===== Page text =====

Borden Awarded Bid For City Of Warsaw’s Recycling Services

November 17, 2023 at 5:58 p.m.
A portion of the Center Lake Recreational Trail is seen Friday morning, including a spot for benches (L). Photo by David Slone, Times-Union
A portion of the Center Lake Recreational Trail is seen Friday morning, including a spot for benches (L). Photo by David Slone, Times-Union

By DAVID L. SLONE Managing Editor

One bid was received and opened Friday for Warsaw’s recycling services at the Board of Public Works and Safety meeting.
The proposal from Borden, the city’s current recycling provider, was a five-year contract with an increase in the price each year. Mayor Joe Thallemer read the prices, which are $3.93 per household per month for year one (2024); $4.06, year two; $4.21, year three; $4.35, year four; and $4.50, year five.
This year’s rate is $3.85 per household per month, according to Public Works Superintendent Dustin Dillon.
Borden offered an alternate bid for a seven-year contract but Thallemer didn’t go through those numbers.
After Dillon and city engineer Aaron Ott reviewed the bid during the meeting, Dillon made a recommendation to go ahead and award the recycling five-year contract to Borden. Ott concurred.
While the board approved awarding the contract to Borden, the actual contract will be approved at a future board meeting.
A change order from R. Yoder Construction Inc. on the Center Lake Recreational Trail construction will reduce the overall cost of the total contract by $103,417 to $876,835. The board unanimously approved the change order on recommendation by Ott.
He explained, “These are some items that had come up over the course of the project that we collectively let them gather to bring them up together in one change order rather than several change orders.”
The majority of the money being credited to the city is for the Crosswise benches that were in the bid. “Those were an excessive item, we felt, and we were able to get benches for a much better price than the $113,610 bid for 14 benches,” Ott said.
Board member George Clemens asked what kind of benches were those.
“They were special. They were made overseas. We wanted to match the Buffalo Plaza project, and so there must have been a change in the bench manufacturer or something from when that project was done to this one, so we were unaware and when we specified the specific item, it had a little price shock on it,” Ott said.
The change order also includes two additions. One is a custom bench to be used as a pump enclosure at an increase of $3,810 and the other is for additional concrete removal and replacement of a pavilion patio for an increase of $6,789.

=====

**Description of the task:**
According to the article on Warsaw's recycling services, what price per household per month did Borden propose for year three of the five-year contract?

===== Information provided =====

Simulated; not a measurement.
{"formula": "Ni3Pd3Pt", "space_group": "R-3", "property": "band gap", "method": {"name": "HSE06, without phonons or spin–orbit coupling", "program": "dft", "known_error": "In our tests HSE06 closed several narrow gaps, of up to 0.3 eV, and an optical one of 0.75 eV. A zero can also be false where the real crystal has a lower symmetry."}, "notes": ["The remaining notes are on the crystal's structure and ground state.", "r²SCAN can give a metal moments that are too large, or that the real one lacks, and can choose the wrong order."], "structure": {"cell": {"a": 7.033, "c": 13.064}, "sites": [["Ni", "18f", 0.0494, 0.23, 0.4191], ["Pd", "18f", 0.0361, 0.2399, 0.915], ["Pt", "6c", 0, 0, 0.2602]], "relaxed_in": "r²SCAN", "starting_structure": "a calculated one from the Alexandria database"}, "values": {"band_gap_eV": 0.0}, "ground_state": {"method": "r²SCAN", "program": "dft", "energy_above_hull_meV_per_atom": 36, "band_gap_eV": 0.0, "band_gap_with_spin_orbit_eV": 0.0, "magnetic_order": "ferromagnetic"}, "notes_on_the_results": {"notes": ["Neither spin has a gap at the Fermi level in HSE06.", "HSE06's result is from a start with a U on the d or f orbitals (but none in the result), which ends 18 meV per atom below the usual start, with no atom moved."]}, "run_times": {"this_property": ["HSE06 single point with band energies, 2 runs (14 atoms, 80 k-points, bands at 9 k-points, spin-polarised): 4.5 min each on 16 vCPUs (Intel Xeon).", "HSE06 single point (14 atoms, 80 k-points, spin-polarised): 2.8 min on 16 vCPUs (Intel Xeon).", "Together these used 3.2 vCPU-hours."]}}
21.35], [1.96, 5.87, 21.35], [1.97, 3.91, 22.71], [-1.95, 3.91, 22.69], [-7.82, 7.83, 24.15], [0.01, 3.94, 24.13], [-0.06, 5.84, 25.65], [-0.06, 1.99, 25.57], [-5.91, 9.65, 26.96], [1.98, 5.99, 26.91], [2.58, 3.91, 27.61], [-5.87, 7.83, 7.22], [3.59, 11.74, 7.34], [-3.59, 7.83, 7.34], [-3.91, 9.78, 8.87], [-3.91, 5.87, 8.86], [-1.96, 5.86, 10.24], [-1.95, 9.79, 10.24], [-1.96, 7.82, 11.57], [-5.87, 7.82, 11.57], [-3.91, 3.91, 13.01], [-3.91, 7.82, 13.01], [-3.91, 9.78, 14.45], [-3.91, 5.87, 14.45], [-1.96, 5.87, 15.79], [-1.96, 9.78, 15.79], [-1.96, 7.82, 17.13], [-5.87, 7.82, 17.13], [-3.91, 3.91, 18.57], [-3.91, 7.82, 18.57], [-3.91, 9.78, 20.01], [-3.91, 5.87, 20.01], [-1.96, 5.87, 21.35], [-1.96, 9.78, 21.35], [-1.95, 7.82, 22.7], [-5.87, 7.82, 22.69], [-3.93, 3.93, 24.08], [-3.91, 7.78, 24.12], [-3.93, 9.69, 25.57], [-3.84, 5.84, 25.6], [-1.99, 5.62, 27.04], [-1.96, 9.67, 26.96], [-2.2, 7.63, 28.16], [1.96, 7.83, 7.22], [3.59, 3.92, 7.34], [4.23, 7.83, 7.34], [3.91, 9.78, 8.87], [3.91, 5.87, 8.86], [-1.96, 13.69, 10.24], [-1.95, 1.96, 10.24], [5.87, 7.82, 11.57], [1.96, 7.82, 11.57], [3.91, 3.91, 13.01], [3.91, 7.82, 13.01], [3.91, 9.78, 14.45], [3.91, 5.87, 14.45], [-1.96, 13.69, 15.79], [-1.96, 1.96, 15.79], [5.87, 7.82, 17.13], [1.96, 7.82, 17.13], [3.91, 3.91, 18.57], [3.91, 7.82, 18.57], [3.91, 9.78, 20.01], [3.91, 5.87, 20.01], [-1.96, 13.69, 21.35], [-1.96, 1.96, 21.35], [5.89, 7.82, 22.67], [1.91, 7.82, 22.69], [-3.9, 11.71, 24.17], [3.91, 7.84, 24.04], [3.86, 9.78, 25.47], [3.89, 5.94, 25.51], [5.86, 5.89, 26.9], [-2.05, 2.25, 26.82], [5.95, 8.03, 27.73], [-1.96, 11.74, 7.22], [-0.32, 7.83, 7.34], [0.32, 11.74, 7.34], [0.0, 13.7, 8.87], [-0.0, 9.79, 8.86], [1.96, 9.77, 10.24], [-5.87, 5.88, 10.24], [1.96, 11.74, 11.57], [-1.96, 11.74, 11.57], [0.0, 7.82, 13.01], [0.0, 11.74, 13.01], [0.0, 13.69, 14.45], [0.0, 9.78, 14.45], [1.96, 9.78, 15.79], [1.96, 13.69, 15.79], [1.96, 11.74, 17.13], [-1.96, 11.74, 17.13], [0.0, 7.82, 18.57], [0.0, 11.74, 18.57], [0.0, 13.69, 20.01], [0.0, 9.78, 20.01], [1.96, 9.78, 21.35], [1.96, 13.69, 21.35], [1.93, 11.74, 22.69], [-1.95, 11.73, 22.7], [-0.02, 7.79, 24.16], [-0.01, 11.71, 24.17], [0.08, 13.69, 25.58], [0.08, 9.74, 25.62], [2.02, 9.48, 26.93], [-5.81, 5.94, 26.97], [1.98, 11.6, 27.71], [3.39, 8.01, 43.29], [1.04, 8.78, 41.54], [2.61, 5.66, 41.54], [0.27, 6.43, 39.69], [3.39, 8.0, 38.46], [1.04, 8.78, 36.6], [2.61, 5.65, 36.59], [0.26, 6.43, 34.74], [3.31, 8.03, 33.51], [0.9, 8.54, 31.74], [2.98, 5.71, 31.21], [0.53, 6.66, 29.4], [0.26, 14.27, 43.29], [5.74, 7.22, 41.54], [-0.52, 11.91, 41.54], [-2.86, 12.69, 39.69], [0.26, 14.26, 38.46], [5.74, 7.21, 36.6], [-0.52, 11.91, 36.59], [-2.87, 12.69, 34.74], [0.57, 14.22, 33.63], [5.68, 6.99, 31.76], [-0.87, 12.07, 31.79], [-2.59, 11.69, 28.66], [1.82, 3.31, 43.29], [-0.52, 4.09, 41.54], [-6.77, 8.78, 41.54], [-1.3, 1.74, 39.69], [1.82, 3.3, 38.46], [-0.52, 4.08, 36.6], [-6.78, 8.78, 36.59], [-1.31, 1.74, 34.74], [1.89, 3.56, 33.15], [-0.37, 4.41, 31.25], [-6.8, 8.72, 31.79], [-1.28, 1.54, 30.06], [-1.31, 9.57, 43.29], [-3.65, 10.35, 41.54], [-2.08, 7.22, 41.54], [-4.43, 8.0, 39.69], [-1.3, 9.56, 38.46], [-3.65, 10.34, 36.6], [-2.09, 7.22, 36.59], [-4.44, 8.0, 34.74], [-1.6, 9.49, 33.2], [-3.93, 10.04, 31.23], [-2.19, 7.23, 31.09], [-4.97, 7.89, 29.07], [-2.87, 4.88, 43.29], [-5.22, 5.65, 41.54], [4.18, 10.35, 41.54], [1.83, 11.13, 39.69], [-2.87, 4.87, 38.46], [-5.22, 5.65, 36.6], [4.17, 10.35, 36.59], [1.82, 11.13, 34.74], [-2.65, 4.91, 33.21], [-5.06, 5.84, 31.54], [4.17, 10.3, 31.73], [1.62, 11.18, 30.34]], "largest_force_eV_per_A": 0.064}, "notes_on_the_results": {"known_limit": "Against measurements of liquid metals on crystals with a gap, this method's works of separation did worse than predicting no change. They are those of ideal, clean faces, and can be many times the measured ones, above all on diamond, SiC and nitrides. ", "warnings": ["Ga₂AsP's bare levels, and so the dipole, are those of its partly filled plane, and may be far from a real surface's. So may the line-up, where the crystals hardly bond.", "The joined cell has rearranged, moving an atom of Bi in InBi by 1.5 Å, and another search could end elsewhere.", "The calculated cell of InBi differs in shape from its measured one by over 5%, so the fit and the strains may not be the real crystal's.", "In the joined cell, through much of the slab of InBi, some distances between neighbours have changed by about 0.4 Å beyond any strain, so it may no longer have the structure that is named."]}, "run_times": ["structure search with the learned potential PET-MAD and D3 (188 atoms): 534 s on 16 vCPUs (AMD EPYC).", "r²SCAN+rVV10 potentials and edges of a bulk crystal in our DFT code (4 atoms): 7 s on 16 vCPUs (Intel Xeon).", "HSE06 band edges of a bulk crystal in our DFT code (4 atoms): 6 s on 16 vCPUs (AMD EPYC).", "r²SCAN+rVV10 relaxation of a slab in our DFT code, 5 runs (60 to 188 atoms): 38 to 725 s each on 16 vCPUs (AMD EPYC).", "r²SCAN+rVV10 single point of a slab in our DFT code, 2 runs (188 atoms): 577 to 750 s each on 60 vCPUs (AMD EPYC, Intel Xeon).", "r²SCAN+rVV10 single point of a slab in our DFT code, 3 runs (60 to 128 atoms): 55 to 322 s each on 16 vCPUs (AMD EPYC)."]}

=====

**Output for this exercise:**
$4.21 per household per month.